Dutch Design Week 2014: Rug company ICE International will launch a set of eight different carpets by individuals from four "design couples" – including Piet Hein Eek, Kiki van Eijk and Joost van Bleiswijk – at next week's Dutch Design Week.
For its latest collection, ICE International commissioned Claire and Roderick Vos, Jeanine and Piet Hein Eek, Petra Janssen and Edwin Vollebergh, and Kiki van Eijk and Joost van Bleiswijk to contribute their own graphic for a hand-knotted wool and silk rug.
Each Netherlands-based designer came up with a rug in their signature style, forming a range called Dutch Landscapes.
Claire Vos used the gradients typical of her work in a grey rug, striped with reddish tones that blend outward from a central axis.
The rug was tufted by hand in India and then sheared to create a relief in the texture, so that two contrasting colours can be seen when viewed from different sides.
"For this reason I would like to see this rug being used wall to wall in a public space," said Vos. "I think it would have a hugely surprising effect to enter a space and see a rug in a specific colour, and then see a totally different colour when turning back from the other side of the space."
Her partner Roderick Vos took fragments from multi-coloured motifs found on traditional Tibetan rugs to create his design.
"I have always been fascinated by hand-knotted Tibetan rugs," he said. "I made a selection of the most interesting patterns from the past 200 years."
The patterns are combined into a patchwork within different shapes that cover the rectangular design.
Piet Hein Eek's rug features a grid of thin lines, filled with circles that get smaller from the two ends to the centre.
The strips created by the pattern are sized to fit over linear blocks that form seating when placed underneath the carpet.
"I thought it would be an interesting feature if the carpet in a waiting room or lobby could also be used as a place to sit; this formed the foundation for the measurements and the design of my Dutch Landscape," said Eek.
His wife Jeanine Eek Keizer has designed a simple chevron pattern in neutral colours, so the rug can act as "the foundation of an interior".
"All furniture is placed on top or alongside it, so it should be a design in which aesthetics and practicality merge," she said.
Normally a ceramicist, the designer is used to seeing projects materialise in her studio rather than communicating long-distance with artisans in Nepal.
The music of British rock band The Rolling Stones provided the influence for the design by Edwin Vollebergh, which depicts a woman in a green dress tangled up by the tube of a vacuum cleaner.
"It is an homage to all housewives who are trapped in their homes and daily grind, struggling with all their obligations and tasks," said Vollebergh.
He approached the project as he would design a poster, using the carpet as a flat surface onto which he transferred bold graphics.
Petra Janssen aimed to create a Dutch version of the infamous Persian rug, using colours and patterns from folklore to create floral patterns.

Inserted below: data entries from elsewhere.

{"compound": "Si", "space_group": "Fd-3m", "system": "uniaxial tension along [100] superimposed on a constant hydrostatic pressure of 8 GPa, other stress components relaxed, stress and strain relative to the hydrostatic state", "method": "r²SCAN", "distance between the Si-Si neighbours that the load stretches most (at 0% tensile strain) [Å]": 2.301, "distance between the Si-Si neighbours that the load stretches most (at 1% tensile strain) [Å]": 2.304, "distance between the Si-Si neighbours that the load stretches most (at 2.5% tensile strain) [Å]": 2.308, "distance between the Si-Si neighbours that the load stretches most (at 5% tensile strain) [Å]": 2.317, "distance between the Si-Si neighbours that the load stretches most (at 7.5% tensile strain) [Å]": 2.328, "distance between the Si-Si neighbours that the load stretches most (at 10% tensile strain) [Å]": 2.340}
{"compound": "MoSi2", "space_group": "I4/mmm", "system": "C11b, (001) biaxial tension, in-plane ε_1 = ε_2, out-of-plane σ_3 = 0", "method": "r²SCAN", "distance between the Si-Si neighbours that the load stretches most (at 10% biaxial strain) [Å]": 2.819, "distance between the Si-Si neighbours that the load stretches most (at 12% biaxial strain) [Å]": 2.859, "distance between the Si-Si neighbours that the load stretches most (at 14% biaxial strain) [Å]": 2.899, "distance between the Si-Si neighbours that the load stretches most (at 16% biaxial strain) [Å]": 2.939, "distance between the Si-Si neighbours that the load stretches most (at 18% biaxial strain) [Å]": 2.978}
{"compound": "CoSi2", "space_group": "Fm-3m", "system": "cubic fluorite phase, isotropic in-plane tensile strain in (100), stress-free along the normal", "method": "r²SCAN", "remark": "past the first instability in r2SCAN", "distance between the Si-Si neighbours that the load stretches most (at 26% biaxial strain) [Å]": 3.347, "distance between the Si-Si neighbours that the load stretches most (at 28% biaxial strain) [Å]": 3.400, "distance between the Si-Si neighbours that the load stretches most (at 30% biaxial strain) [Å]": 3.453}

Computed values

r²SCAN+rVV10 gives MgCu2-type Al₂Sc a K0 of 96 GPa.

DFT-r2SCAN predicts that silver chromium zirconium sulfide (AgCrZrS₄) (Imma) has a K0 of 80 GPa.

DFT-r2SCAN predicts that strontium rhodium carbide (Sr₂RhC₂) (P3̄m1) has a K0 of 68 GPa.

DFT-r2SCAN predicts that L12 hafnium trialuminide has a K0 of 114 GPa.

[r2SCAN+U] K2CoVO5 (P21): formation energy per atom = -1.99 eV atom⁻¹
[HSEsol] BaYAgSe3 (Cmcm): formation energy per atom = -1.80 eV atom⁻¹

DFT results

| compound | space group | theory | remark | result |
|---|---|---|---|---|
| Sr2NiCuSb2 | P-6m2 | r²SCAN | doubtful | density of electronic states g(E) within roughly 0.4 eV on either side of the Fermi level 0.423 states/eV per atom |
| TaV2N3 | R32 | GGA-PBEsol | - | density of electronic states g(E) within roughly 0.4 eV on either side of the Fermi level 0.191 states/eV per atom; G_VRH 254.0 GPa; E_VRH 615.2 GPa; frequency of the highest optical mode at Γ in the computed cell 679.8 cm^-1; E_mix (ref. TaN and VN, both P-6m2) 27.77 meV atom⁻¹; ν (Hill average) 0.211 |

Simulation summary

HISS run on Y2MnAsO8 [I-4m2] finished: highest spin moment of any atom = 1.671 μ_B
DFT-r2SCAN run on AcTlSe2 [R-3m], (10-10) surface, 13.0 Å film finished: surface energy = 0.6 J/m2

"My Dutch Landscape follows the style characteristics of a Persian rug: decorative with stylised flower and leaf shapes and bright colours," she said.
A decorative border and strips that cross the rectangular carpet take reference from the ribbons of traditional dresses.
In Joost van Bleiswijk's simple design, the cream rug appears to have been coloured in and bordered with charcoal.
"I just drew what a rug is to me, only using a pencil, crude and no-nonsense, Bob's your uncle," he explained. "I focused on the presence of a rug and not on creating a loud graphic on the floor."
Although the different tones of grey were difficult to mimic with fabric, the hand-working of the rug allowed for the shading to be replicated as close as possible.
Finally, Kiki van Eijk translated one of her watercolour paintings of red and grey lines onto the rug.
"I was curious if I could capture my simple yet subtle painting in a rug, since I believe a rug equals a piece of art for the floor," said Van Eijk.
The silk fibres used in the carpet pile gave the finished product a quality that the designer didn't expect. "Normally watercolours have no shine, but in the rug, the silky glow creates the liquid effect of a brush stroke," she said.
Dutch Landscapes will be on show during Dutch Design Week, which takes place in Eindhoven from 18 to 26 October.